‘Star Trek’ actor Lawrence Montaigne dies


Team Udayavani, Mar 20, 2017, 10:27 AM IST

Los Angeles: Lawrence Montaigne, who played a Romulan and then a Vulcan on episodes of the original Star Trek and at one point was lined up to replace Leonard Nimoy on the series, has died. He was 86. 

Montaigne, who also appeared in the Steve McQueen war classic “The Great Escape” (1963) and on TV’s Batman as a robot controlled by the Joker, died on Friday, his daughter, Jessica, posted on Facebook, according to The Hollywood Reporter.
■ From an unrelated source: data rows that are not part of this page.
La2PdAuSi4 (Amm2)

This crystal was modelled from La2PdNiSi4 (Amm2; itself made from Mg2LaNi by substitution) by replacing Ni by Co, then replacing Co by Au.

How was it computed?
VASP relaxed the cell in PBEsol, with PBE PAW potentials (Si, Pd, La, Au), a 450 eV cutoff, Gaussian smearing of 0.1 eV. A copy was also relaxed with the machine-learned potential MACE-MPA-0.

Computing times, on virtual CPUs of a shared server
Method | k-points | One run
PBEsol (VASP) | 6×10×10 | 2.9 min on 8 CPUs
r2SCAN+rVV10 (VASP) | 6×10×10 | 14 min on 8 CPUs
MACE-MPA-0 | n/a | under 1 s on 1 CPU
One run is the wall time to compute the 8-atom cell from scratch, at fixed geometry with those k-points, plus any analysis of its bands, orbitals and charges, which differs between methods.

A machine-learned potential finds that this structure, once disturbed, distorts and gains at least 86 meV per atom. The density of states is a broadened average over interpolated bands, and can be 20% or more from the value at the Fermi level itself.

Where are the atoms?
The crystal is orthorhombic (Amm2). Its primitive cell in POSCAR format:
La2PdAuSi4
1.0
6.5713 0 0
0 2.0742 5.7929
0 -2.0742 5.7929
Si Au Pd La
4 1 1 2
Direct
0.7035 0.1537 0.1537
0.8135 0.8539 0.8539
0.2965 0.1537 0.1537
0.1865 0.8539 0.8539
0.5 0.7002 0.7002
0 0.2918 0.2918
0 0.5672 0.5672
0.5 0.4256 0.4256

What does the calculation predict?
Formation energy (eV/atom): PBEsol gives −0.629, MACE-MPA-0 gives −0.585
Volume per atom (Å³): PBEsol gives 19.74, MACE-MPA-0 gives 20.52
Density of states at E_F (states/eV per atom): PBEsol gives 0.47

It has no band gap in PBEsol.

What is known of its stability?
At 0 K, MACE-MPA-0 finds almost no stiffness against one strain.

Montaigne portrayed Decius on “Balance of Terror,” the first-season, December 1966 episode that introduced the Romulan race – he has a memorable line, “Permit me the glory of the kill” – then played the Vulcan character Stonn on the second-season opener, “Amok Time,” in September 1967. 

In The Great Escape, directed by John Sturges, Montaigne played the Canadian P.O.W. Haynes, one of the prisoners who doesn’t get out alive. 
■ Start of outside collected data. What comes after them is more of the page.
GaPd6Te (P4/mmm)

GaPd6Te was derived from ScPd6Te (P4/mmm) by replacing Sc by Ga.

Method
Structure relaxed by r2SCAN in our DFT code. Relaxed separately: the hybrid HSE06 (our DFT code), PBEsol (our DFT code) and the machine-learned potential PET-OMat-S.

Computing times, on virtual CPUs of a shared AMD EPYC server
Method | k-points | One run
r2SCAN (our DFT code) | 9×9×5 | 60 s on 1 CPU
PBEsol (our DFT code) | 9×9×5 | 34 s on 1 CPU
r2SCAN+SOC (our DFT code) | 9×9×5 | 60 s on 2 CPUs
r2SCAN-L (VASP) | 9×9×5 | not given
HSE06 (our DFT code) | 7×7×4 | 42 s on 4 CPUs
PET-OMat-S | n/a | under 1 s on 1 CPU
One run is the wall time to compute the 8-atom cell from scratch, at fixed geometry with those k-points, plus any analysis of its bands, orbitals and charges, which differs between methods.

A machine-learned potential finds that this structure, once disturbed, distorts and gains at least 24 meV per atom. HSE06 tends to make a metal's bands too wide and its moments too large, so a GGA is often nearer to measurement. The density of states is a broadened average over interpolated bands, and can be 20% or more from the value at the Fermi level itself.

Structure
The crystal is tetragonal (P4/mmm). Its primitive cell in POSCAR format:
GaPd6Te
1.0
3.9847 0 0
0 3.9847 0
0 0 7.8912
Ga Pd Te
1 6 1
Direct
0 0 0
0.5 0.5 0
0.5 0.5 0.5
0 0.5 0.2374
0 0.5 0.7626
0.5 0 0.2374
0.5 0 0.7626
0 0 0.5

Stability
At 0 K, PBEsol finds no imaginary vibration at the zone centre, though PET-OMat-S finds it unstable, with imaginary vibration in a supercell of 32 atoms (down to 61i cm⁻¹).

Properties
Property | r2SCAN | HSE06 | PBEsol | PET-OMat-S
Formation energy (eV/atom) | −0.335 | −0.504 | −0.359 | −0.342
Volume per atom (Å³) | 15.66 | 15.57 | 15.27 | 16.04
Bulk modulus (GPa) | 159 | 159 | 175 | 129
Density of states at E_F (states/eV per atom) | 0.51 | 0.33 | 0.58 | n/a
Shear modulus (GPa) | 43 | 47 | 50 | 28
Debye temperature from elasticity (K) | 264 | 276 | 284 | 213
Highest phonon at Γ (cm⁻¹) | n/a | 210 | 214 | 195

It has no band gap in r2SCAN, and the states at the Fermi level are mainly Pd d. It has none in HSE06 either.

Born in Brooklyn and raised in Rome, Montaigne early in his career appeared on Broadway, worked as a stuntman fencer in “Scaramouche” (1952) and danced in “The Band Wagon” (1953), starring Fred Astaire. 

On ABC’s “Batman”, he played Mr. Glee, a lifelike robot who becomes a bank teller at the behest of the felonious funnyman the Joker (Cesar Romero). 

Montaigne appeared often on television, with roles on such shows as “The Outer Limits”, “Burke’s Law”, “Hogan’s Heroes”, “Dr. Kildare”, “The Time Tunnel”, “Voyage to the Bottom of the Sea”, “The F.B.I”. And “McCloud.” 

His body of film work also includes “Tobruk” (1967), “The Power” (1968), “The Psycho Lover” (1970) and “Escape to Witch Mountain (1975).” 

Montaigne wrote novels as well as an autobiography, 2006’s “A Vulcan Odyssey.”